Description of the task —
List the five parts that are concatenated to form the log directory names, according to the passage below on log directories. Give only what each part is, without the explanations of its values or purpose.

Quoted passage —
The log directories are named as a concatenation of the following:

  1. RNN Type: We only use GRU for this set of runs
  2. RNN Layers: [12][12]0 - a 3-digit code denoting the number of layers used for the encoder, BiDAF modeling and always zero for Self-Attention modeling since it is not used in these runs.
  3. Use Character Embeddings is always CET as it is always used
  4. Use Self-Attention is not used so it is always SAF for these runs
  5. A two digit suffix to differentiate multiple runs with same name.

For example: GRU210-CET-SAF-04

What is extracted

Parse the file log.txt in each of the run directories.

Extract the arguments from the first 100 lines of each log.

Extract the last occurrence of Dev results.

Data supplied —
# Surrogate-model predictions for possibly hypothetical materials (not calculations)

single-layer GeSe contacted by ZrC (100) by ML-r²SCAN+rVV10 => work of separation without relaxation 1.0 J/m^2
Mg3TaO4(AsO4) in C2/m by ML-r²SCAN+U and HSE06 => ε(0) 9
(211)-oriented BaGa4In surface in F-43m, no. 216 by ML-r2SCAN meta-GGA => E_surf 0.4 J/m^2
Rb3CuN2 in P21/c, no. 14 by ML-r2SCAN meta-GGA => average electron effective mass 1.4 m_0
Ti4In3 in R-3, no. 148 by ML-r2SCAN meta-GGA => compression modulus 96 GPa
Mg2P2O7 in P21/c by ML-r²SCAN+U and HSE06 => ε(0) 6.5
chalcopyrite BeGeAs2 by ML-r²SCANh => ε_∞ 10
(001)-oriented ScNbBiSb3O10 surface in P-1, no. 2, from the bulk band edges by ML-r2SCAN meta-GGA => ionization potential (IP) 5.4 eV
P-4m2 AlInAs2(112) [zincblende (110)] on P-62m Pt2Ge(11-21) by ML-r²SCAN+rVV10 (remark: this method failed a lab check) => separation work 1.9 J/m^2
(131)-oriented KSmP2S7 surface in P21/c, no. 14 by ML-r2SCAN meta-GGA (remark: 4f levels left out) => ionization potential (IP) 5.9 eV
(110)-oriented HgAlOP surface in Pmc21, no. 26, from the bulk band edges by ML-HSE06 hybrid DFT => ionization potential (IP) 5.7 eV
YbSiAg3AsO8 in P-1 by ML-r2SCAN meta-GGA => modulus of elasticity in shear 33 GPa
Ra2BiNbO6 in Fm-3m, no. 225 by ML-r²SCAN+rVV10 => formation energy -2.7 eV/atom
single-layer Sb2Te3 contacted by W (110) by ML-r²SCAN+rVV10 => work of separation without relaxation 3.1 J/m^2
Hg2SeBrCl in C2/m, no. 12 by ML-r²SCAN+rVV10 => average electron effective mass 0.3 m_0
Ba2Pd3Au in R-3m, no. 166 by ML-r2SCAN meta-GGA => formation energy -0.6 eV/atom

Task response —
- RNN Type
- RNN Layers
- Use Character Embeddings
- Use Self-Attention
- A two digit suffix